Once the Word of God becomes man, the relation between God’s word and you and me becomes personal. We not only “receive a message.” We are made one with Him so that we become bearers of the message. We become transformed into the message, into the person, into the Son of God who infuses us with His Spirit of life and love. For us, ordained deacons and priests, that transformation into the Word includes a ministerial charge to preach the one we have come to know, to open up to our people the true dimensions of the mystery of God’s love become incarnate, to invite one and all to come to know Him as He truly is, by understanding the Word that is given to the Church for our life and our salvation.

What a tremendous charge has been given us! What an awesome responsibility! We have been entrusted with the inspired Word of God! We have been commanded to “preach it in season and out of season” to believer and nonbeliever, to the saint and the sinner, to all God’s people throughout the world until the end of time. You and I, gathered here today in this cathedral and in all our parishes, have been given the specific charge of unlocking and sharing the Word of God to the good people of Long Island in these our days within this our culture and to do so for the salvation of all our world.

I am convinced to the very core of my being that the people of this world of ours, this Long Island, are hungry for that Word. They thirst for the water of life. They desire with all their hearts to have their hearts set on fire and their lives set free by the power of God’s word making them one with Him.

Thank God, after almost seven years here, I can say with confidence and admiration that the priests of our diocese are good preachers. I thank you, my brothers, for the care you give in preparing your homilies. I thank you for your attentiveness to understanding the Word of God that you preach. I commend you for making that Word, not an exercise in erudition, but an exposition of God’s Word over which you have prayed and about which you have meditated before bringing it to your people.

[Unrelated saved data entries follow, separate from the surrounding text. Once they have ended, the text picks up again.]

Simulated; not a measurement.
{"formula": "Na3Cr2PaTe6", "space_group": "C2/m", "property": "magnetic ground state among collinear orders", "method": {"name": "r²SCAN+rVV10", "program": "dft", "known_error": "On compounds of Ce, Yb and the actinides in our tests, it told rightly whether a magnet has a net moment or is an antiferromagnet in 29 of 41, and gave moments to 30 of 43 that have no magnetic order. Its competing phases and elements may have used any of our builds. Put on one zero, their energies agreed within 0.13 meV per atom in nine of ten, but about one magnetic run in fifty ended in another state."}, "notes": ["The moments are spins alone, and a site's is that within a sphere whose radius is about 0.4 of its atom's shortest bond.", "A label such as Te1 counts that element's sites, in the structure's order.", "The values with spin–orbit coupling rest on a further run, with no atom moved and the spins started along c. All the others leave it out.", "The polarisation is averaged over about 0.1 eV.", "Few compounds of Pa have been made, so a missing competing phase is likelier than usual.", "A partly filled 5f shell has several states in r²SCAN, and a calculation can end in one that is up to 0.1 eV per atom above the lowest, with another gap and another ranking of the magnetic orders. In our tests, r²SCAN's volumes for metals with moments on uranium, plutonium or americium ran from 6% too small to 15% too large.", "r²SCAN+rVV10 can give a metal moments that are too large, or that the real one lacks, and can choose the wrong order.", "r²SCAN puts the magnetic metals Cr, Fe and Co too low in energy beside many of their compounds, so this crystal's energy above the hull may be too high."], "caution": "Some of these results are doubtful; see the notes after them.", "values": {"magnetic_order": "ferromagnetic", "kind_of_order_is_decided_in_this_method": false, "net_moment_μB_per_formula_unit": 8.0, "magnetisation_T": 0.28, "site_moments_μB": {"Cr": 3.63, "Pa": 0.84, "Te1": -0.1, "Te2": -0.1}, "spin_polarisation_at_fermi_level_percent": 100, "whole_band_gap_of_the_insulating_spin_eV": 1.86, "with_spin_orbit": {"sizes_of_spin_moments_μB": {"Cr": 3.65, "Pa": 0.69}, "net_spin_moment_μB_per_formula_unit": 7.95}, "without_it_on_the_same_k_points": {"sizes_of_spin_moments_μB": {"Cr": 3.63, "Pa": 0.83}, "net_spin_moment_μB_per_formula_unit": 8.0}, "list_of_orders": [{"order": "parallel spins", "energy_meV_per_magnetic_atom": 0}, {"order": "spins opposed in none of the Cr–Pa pairs at 4.16 Å, none of the Cr–Cr pairs at 4.17 Å and half at 7.81 Å", "energy_meV_per_magnetic_atom": 1.8}, {"order": "spins opposed in none of the Cr–Pa pairs at 4.16 Å, none of the Cr–Cr pairs at 4.17 Å and all at 7.81 Å", "energy_meV_per_magnetic_atom": 3.4}, {"order": "spins opposed in all of the Cr–Pa pairs at 4.16 Å, all of the Cr–Cr pairs at 4.17 Å and all at 7.81 Å (0.7 μB on Pa)", "energy_meV_per_magnetic_atom": 43}]}, "structure": {"cell": {"a": 7.254, "b": 12.531, "c": 7.815, "beta": 108.01}, "sites": [["Na", "2a", 0, 0, 0], ["Na", "4g", 0, 0.3408, 0], ["Cr", "4h", 0, 0.1677, 0.5], ["Pa", "2d", 0, 0.5, 0.5], ["Te", "4i", 0.2201, 0, 0.7179], ["Te", "8j", 0.2494, 0.3241, 0.7215]], "relaxed_in": "r²SCAN+rVV10", "starting_structure": "a calculated one from the Alexandria database"}, "ground_state": {"method": "r²SCAN+rVV10", "program": "dft", "energy_above_hull_meV_per_atom": 40}, "notes_on_the_results": {"notes": ["By their coarse meshes of k-points, the list's energies can be several meV off.", "The moments on protactinium are the spins alone, without the orbital moment, which opposes the spin and is usually as large or larger. The real moments on protactinium, and their order, may be quite different, and in many such metals they vanish.", "The magnetic order is undecided, since the lowest states are too close to rank with confidence. One of them has opposed spins and no net moment, and the values are for another.", "This is the lowest state found from 17 collinear starts. The list's distances and energies, per Cr or Pa atom, are from rougher runs with fewer k-points, on the structure relaxed from parallel spins. With the full k-points, and relaxed only where that promised a gain, the best other state of short period (spins opposed in none of the Cr–Pa pairs at 4.16 Å, none of Cr–Cr at 4.17 Å and all at 7.81 Å) lies 3.4 meV per Cr or Pa atom higher. An order that turns over less often, as with two layers up and two down, or unevenly, as with one spin in four, lies closer to parallel spins, at +1.7 meV per Cr or Pa atom with the full k-points, but isn't counted as the best other state. The list leaves out further states, from +46 up.", "It is a half-metal, with its gap in the minority spin. DFT can miss strong correlation in the 5f bands of protactinium, so the real states at the Fermi level may be quite different."]}}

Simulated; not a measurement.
{"formula": "Ca2IrIn3", "space_group": "P6_3/mmc", "property": "relaxed structure and formation energy", "method": {"name": "r²SCAN", "program": "dft", "known_error": "On alloys and other crystals with few anions or none in our tests, it missed measured formation enthalpies by 0.05 eV per atom and volumes by 1.5% on average. Its competing phases and elements may have used any of our builds. Put on one zero, their energies agreed within 0.13 meV per atom in nine of ten, but about one magnetic run in fifty ended in another state."}, "notes": ["A learned potential took the relaxation's first steps, and DFT finished it. No distortion of lower symmetry was looked for, except any that an order of spins or orbitals brings, so the crystal may be unstable against one.", "The values with spin–orbit coupling rest on a further run, with no atom moved. All the others leave it out.", "The hull is built from a list of measured and predicted phases of these elements, in the same method. Most of those were relaxed by a learned potential and then loosely by DFT, which in a few left the potential's cell as it was.", "In our tests the cohesive energies of 22 transition metals missed by 0.4 eV per atom on average, and a compound carries its elements' errors in proportion.", "The states at the Fermi level are averaged over about 0.1 eV.", "The formation energy is relative to fcc Ca, fcc Ir and tetragonal In.", "Our list of phases has no other structure of this formula, so none was compared."], "values": {"formation_energy_eV_per_atom": -0.54, "energy_above_hull_meV_per_atom": 41, "cohesive_energy_eV_per_atom": 3.62, "band_gap_eV": 0.0, "states_at_fermi_level_per_eV_per_atom": 0.45, "unenhanced_sommerfeld_coefficient_mJ_per_K2_per_mol_of_atoms": 1.07, "density_g_per_cm3": 7.4, "volume_Å3_per_atom": 23.06, "magnetic_order": "none", "formation_energy_with_spin_orbit_eV_per_atom": -0.545, "band_gap_with_spin_orbit_eV": 0.0, "states_at_fermi_level_with_spin_orbit_per_eV_per_atom": 0.43, "dimensions_of_bonding": 3, "is_polar": false, "nearest_neighbours_Å": {"Ir–In": 2.84, "Ca–In": 3.27}, "neighbours": {"Ca": "9 In (3 at 3.27 and 6 at 3.46 Å), 3 Ir at 3.45 Å and 4 Ca (3 at 3.55 and 1 at 3.61 Å)", "Ir": "6 In at 2.84 Å and 6 Ca at 3.45 Å [icosahedron]", "In": "2 Ir at 2.84 Å, 4 In (2 at 2.90 and 2 at 3.01 Å) and 6 Ca (2 at 3.27 and 4 at 3.46 Å) [icosahedron]"}, "lowest_mixture_of_other_formulas": [{"formula": "CaIn2", "space_group": "P6_3/mmc", "share_of_atoms": 0.75, "formation_energy_eV_per_atom": -0.594, "structure_is_from": "the Materials Project"}, {"formula": "CaIr2", "space_group": "P6_3/mmc", "share_of_atoms": 0.25, "formation_energy_eV_per_atom": -0.545, "structure_is_by_analogy": true}], "energy_above_that_mixture_meV_per_atom": 41}, "structure": {"cell": {"a": 5.911, "c": 9.146}, "sites": [["Ca", "4f", "1/3", "2/3", 0.0527], ["Ir", "2a", 0, 0, 0], ["In", "6h", 0.8362, 0.6724, 0.25]], "relaxed_in": "r²SCAN", "before_relaxation": {"source": "a calculated one from the Alexandria database", "space_group": "P6_3/mmc", "cell": {"a": 5.96, "c": 9.203}, "sites": [["Ca", "4f", "1/3", "2/3", 0.0529], ["Ir", "2a", 0, 0, 0], ["In", "6h", 0.8357, 0.6714, 0.25]]}}, "notes_on_the_results": {"notes": ["No lower state came from starting with parallel or opposed spins."]}, "run_times": {"relaxation_and_ground_state": ["The learned potential PET-MAD, first guess at the structure, which DFT may not use (12 atoms): 16 s on 4 vCPUs (AMD EPYC).", "r²SCAN single point, 6 runs (12 atoms): from 10 s (48 k-points, spin-polarised) to 30 s (486 k-points) on 4 vCPUs (AMD EPYC), summing to 2.1 min.", "r²SCAN single point, 3 runs (24 atoms, 72 k-points, spin-polarised, light settings): 16 to 18 s each on 16 vCPUs (AMD EPYC), summing to 52 s.", "r²SCAN relaxation (12 atoms, 196 k-points, 5 steps): 6 s on 16 vCPUs (AMD EPYC).", "r²SCAN single point with band energies (12 atoms, 245 k-points, bands at 88 k-points): 11 s on 16 vCPUs (AMD EPYC).", "r²SCAN single point with density of states (12 atoms, 100 k-points, 800-point k-mesh for the density of states): 29 s on 4 vCPUs (AMD EPYC).", "r²SCAN+SOC single point with density of states (12 atoms, 100 k-points, 800-point k-mesh for the density of states): 29 s on 16 vCPUs (AMD EPYC).", "Together these used 37 vCPU-minutes."]}}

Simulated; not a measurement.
{"formula": "RbK2In3I6", "space_group": "C2/m", "property": "relaxed structure and formation energy", "method": {"name": "r²SCAN+rVV10", "program": "our DFT code"}, "notes": ["A learned potential took the relaxation's first steps, and DFT finished it. No distortion of lower symmetry was looked for, except any that an order of spins or orbitals brings, so the crystal may be unstable against one.", "The values with spin–orbit coupling rest on a further run, with no atom moved. All the others leave it out. In our tests on six compounds, our DFT code and VASP differed by 0.01 eV per atom on average in the coupling's effect on the formation energy.", "The hull is built from a list of measured and predicted phases of these elements, in the same method. Most of those were relaxed by a learned potential and then loosely by DFT, which in a few left the potential's cell as it was.", "A label such as In1 counts that element's sites, in the structure's order.", "The formation energy is relative to bcc Rb, bcc K, fcc In and solid I₂.", "Our list of phases has no other structure of this formula, so none was compared.", "The gap of a halide in r²SCAN+rVV10 is typically 25 to 35% too narrow, by our tests."], "structure": {"cell": {"a": 21.646, "b": 4.952, "c": 9.96, "beta": 103.31}, "sites": [["Rb", "2a", 0, 0, 0], ["K", "4i", 0.332, 0, 0.6626], ["In", "2c", 0, 0, 0.5], ["In", "4i", 0.334, 0, 0.1666], ["I", "4i", 0.1666, 0, 0.5871], ["I", "4i", 0.1722, 0, 0.0891], ["I", "4i", 0.4973, 0, 0.7394]], "relaxed_in": "r²SCAN+rVV10", "before_relaxation": {"source": "a calculated one from the Alexandria database", "space_group": "C2/m", "cell": {"a": 22.082, "b": 5.064, "c": 10.137, "beta": 103.19}, "sites": [["Rb", "2a", 0, 0, 0], ["K", "4i", 0.3315, 0, 0.6649], ["In", "2c", 0, 0, 0.5], ["In", "4i", 0.3327, 0, 0.1677], ["I", "4i", 0.1651, 0, 0.5836], ["I", "4i", 0.1713, 0, 0.0862], ["I", "4i", 0.4977, 0, 0.7365]]}}, "values": {"formation_energy_eV_per_atom": -1.065, "energy_above_hull_meV_per_atom": 46, "cohesive_energy_eV_per_atom": 2.68, "band_gap_eV": 2.72, "gap_is_direct": true, "least_direct_gap_eV": 2.72, "density_g_per_cm3": 4.06, "volume_Å3_per_atom": 43.3, "magnetic_order": "none", "formation_energy_with_spin_orbit_eV_per_atom": -1.049, "band_gap_with_spin_orbit_eV": 2.63, "least_direct_gap_with_spin_orbit_eV": 2.63, "dimensions_of_bonding": 3, "is_polar": false, "nearest_neighbours_Å": {"In–I": 3.41, "K–I": 3.48, "Rb–I": 3.58}, "neighbours": {"Rb": "6 I (4 at 3.58 and 2 at 3.63 Å) [RbI₆ octahedron]", "K": "6 I (2 at 3.48 and 4 at 3.52 Å) [KI₆ octahedron]", "In1": "6 I (4 at 3.45 and 2 at 3.51 Å) [InI₆ octahedron]", "In2": "6 I at 3.41 to 3.56 Å [InI₆ octahedron]", "I1": "3 K (1 at 3.48 and 2 at 3.52 Å) and 3 In (2 at 3.49 and 1 at 3.51 Å)", "I2": "3 In (1 at 3.41 and 2 at 3.53 Å), 2 K at 3.52 Å and 1 Rb at 3.63 Å", "I3": "3 In (2 at 3.45 and 1 at 3.56 Å), 1 K at 3.48 Å and 2 Rb at 3.58 Å"}, "lowest_mixture_of_other_formulas": [{"formula": "InI", "space_group": "Cmcm", "share_of_atoms": 0.5, "formation_energy_eV_per_atom": -0.522, "structure_is_from": "the Materials Project"}, {"formula": "KI", "space_group": "Fm-3m", "share_of_atoms": 0.333, "formation_energy_eV_per_atom": -1.693, "structure_is_from": "the Materials Project"}, {"formula": "RbI", "space_group": "Fm-3m", "share_of_atoms": 0.167, "formation_energy_eV_per_atom": -1.71, "structure_is_from": "the Materials Project"}], "energy_above_that_mixture_meV_per_atom": 46}, "notes_on_the_results": {"notes": ["Through its 6 I, each In shares edges with 6 In. That count leaves out Rb and K.", "No moments survive from a start with parallel spins.", "The band gap is direct, at the zone-boundary point k = (1, 0, −0.5). Here k is in the reciprocal axes of the conventional cell."], "on_the_method": {"known_error": "On compounds with a large volume per atom in our tests, it missed measured formation enthalpies by 0.06 eV per atom and volumes by 1.7% on average. Its competing phases and elements may have used any of our builds. Put on one zero, their energies agreed within 0.13 meV per atom in nine of ten, but about one magnetic run in fifty ended in another state."}}, "run_times": {"relaxation_and_ground_state": ["The learned potential PET-MAD, first guess at the structure, which DFT may not use (12 atoms): 9 s on 4 vCPUs (AMD EPYC).", "Our DFT code, r²SCAN+rVV10 single point, 2 runs (12 atoms): 12 s (15 k-points) and 32 s (24 k-points, spin-polarised) on 4 vCPUs (Intel Xeon).", "Our DFT code, r²SCAN+rVV10 relaxation, 2 runs (12 atoms): 18 s (24 k-points, 6 steps) and 28 s (96 k-points, 2 steps) on 16 vCPUs (Intel Xeon).", "Our DFT code, r²SCAN+rVV10 single point with band energies, 2 runs (12 atoms, 24 k-points): 12 s (bands at 26 k-points) and 17 s (bands at 62 k-points) on 16 vCPUs (Intel Xeon).", "Our DFT code, r²SCAN+rVV10+SOC single point with band energies (12 atoms, 15 k-points, bands at 12 k-points): 19 s on 16 vCPUs (Intel Xeon).", "Together these used 29 vCPU-minutes."]}}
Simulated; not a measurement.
{"formula": "Rb2NpTa3O12", "space_group": "R-3m", "property": "effective masses", "method": {"name": "r²SCAN without spin–orbit coupling or phonons, as the bare bands' conductivity masses, averaged over each edge's carriers at 300 K", "program": "The DFT code and BoltzTraP2 26.3.1"}, "notes": ["A carrier's mass is the harmonic mean over directions.", "The distance to the next band is the least at one k-point, among the states within 0.1 eV of the edge.", "A density-of-states mass gives the effective density of states at 300 K, and can lie under the conductivity mass where a band isn't parabolic.", "Values are capped at 50 mₑ. A heavier mass is only rough, and the interpolation's noise can make it far too light.", "In reality an actinide's 5f bands are much changed by spin–orbit coupling and by correlation, which are left out, so the figures for any edge that is made of them are only a rough guide.", "Coordinates of k are in the reciprocal axes of the conventional cell.", "The remaining notes are on the crystal's structure and ground state.", "Where empty 5f levels set the gap, that in r²SCAN can be far narrower than a hybrid functional's, and we haven't tested it against measurement.", "With spin–orbit coupling a gap in r²SCAN is usually too narrow, so it needn't be nearer the real one than the gap without."], "caution": "Some of these results are doubtful; see the notes after them.", "values": {"electron_mass_mₑ": "over 50", "electron_masses_by_direction_mₑ": {"in the ab plane": "over 50", "along c": "over 50"}, "electron_density_of_states_mass_mₑ": 38, "effective_density_of_conduction_states_at_300_K_per_cm3": 6e+21, "conduction_bottom_at": "Γ", "distance_to_the_next_conduction_band_eV": 0.56, "hole_mass_mₑ": 2.9, "hole_masses_by_direction_mₑ": {"in the ab plane": 2.5, "along c": 4.0}, "hole_density_of_states_mass_mₑ": 11, "effective_density_of_valence_states_at_300_K_per_cm3": 9.4e+20, "valence_top_at": "near k = (0.08, 0.06, 1.45)", "distance_to_the_next_valence_band_eV": 0.0}, "structure": {"cell": {"a": 7.39, "c": 18.759}, "sites": [["Rb", "6c", 0, 0, 0.3941], ["Np", "3a", 0, 0, 0], ["Ta", "9d", 0.5, 0, 0.5], ["O", "18h", 0.1255, 0.8745, 0.185], ["O", "18h", 0.1276, 0.8724, 0.9379]], "relaxed_in": "r²SCAN", "starting_structure": "a calculated one from the Alexandria database"}, "ground_state": {"method": "r²SCAN", "program": "dft", "energy_above_hull_meV_per_atom": 33, "magnetic_order": "none"}, "notes_on_the_results": {"notes": ["The conduction band comes within 0.02 eV of its bottom at a point near k = (0.08, 0.06, 1.45) too.", "Electrons, whose edge lies at Γ: 12000 mₑ in the ab plane and 20000 along c, with a harmonic mean of 14000. Their band comes within 0.02 eV of that edge at a point near k = (0.08, 0.06, 1.45), where the gap counts as direct. Their density-of-states mass, with all bands and valleys, is 38.5 mₑ. At the edge's own wavevector, the next band lies 0.97 eV higher. Among the states within 0.1 eV of the edge, that vertical distance falls to about 0.56 eV.", "HSE06 puts the conduction bottom at zone-boundary point k = (0, 0.5, 1), so the electrons' masses may differ from these.", "HSE06 puts the valence top at zone-boundary point k = (0, 0.5, 1), so the holes' masses may differ from these.", "With spin–orbit coupling the conduction bottom is at the zone-boundary point k = (0, 0, 1.5), so the electrons' masses may differ from these.", "The gap of these bands, 0.94 eV, is well under HSE06's with spin–orbit coupling, 2.24, so their edges may be other states than the real ones, or have other shapes."], "on_the_method": {"known_error": "We have no test on bands as narrow as its electrons', whose masses depend strongly on the functional, and whose real carriers often hop as small polarons."}}, "run_times": {"this_property": ["r²SCAN single point with band energies, 5 runs (18 atoms, 108 k-points): from 10 s (bands at 32 k-points) to 45 s (bands at 320 k-points) on 16 vCPUs, summing to 2.4 min.", "r²SCAN single point with band energies, 2 runs (18 atoms, 108 k-points): 18 s (bands at 1 k-point) and 39 s (bands at 24 k-points) on 4 vCPUs (Intel Xeon).", "BoltzTraP2, band interpolation and Boltzmann transport (18 atoms, 5 bands, 472 irreducible k-points): 13 s on 4 vCPUs (Intel Xeon).", "Together these used 42 vCPU-minutes."]}}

This task, this privilege, you have embraced with conviction and commitment. You must also always embrace it with fidelity and with respect for its true meaning for the good of souls. This is a twofold responsibility. First, we have a solemn responsibility to the Word itself and to Jesus, the Word Himself. We must understand the Word, and we must present it faithfully because this is the Word that the Church must jealously guard and protect. We cannot play fast and loose with it. We cannot trivialize it. We cannot exploit it to express our own personal and individualistic projects or ideas. Second, we must be faithful to that Word for the sake of the people. When they hear us preach, they have a right to hear God’s Word, not our opinions. As the Council says, priests are to “teach not their own wisdom but the Word of God.” And we are then to apply it to the lives of our people so that they might receive a concrete, real message that will nourish them. We must seek to give them the Word that will strengthen them in living their lives of witness to the world that the world may believe.

May I conclude by giving you a singular but very apt example? Today’s Gospel! Has there ever been a shorter or more effective, briefer but more life giving, opening up of the meaning of a Scripture passage? The vision of Isaiah expressed the messianic hopes of the Jews. It is meant not just for Jews but for all humankind. To those who were thirsting to have the promise of Isaiah fulfilled, Jesus presents himself as the realization of that vision. He is the answer to their dreams and their hopes. He is the answer to the dreams and hopes of every human heart. What a wondrous gift Jesus gives his hearers, gives us, gives the world: “Today this Scripture passage is fulfilled in your hearing.”

I pray that every time we priests stand before God’s People, we will proclaim His Word and preach His gospel. I pray that the Word of God might be fulfilled time and again in various ways in the hearts of our people through our faithful preaching, through the example of our lives. From us must come the proclamation of the Word, and the Word made flesh Who dwells among us for the salvation of the world, full of grace and of truth.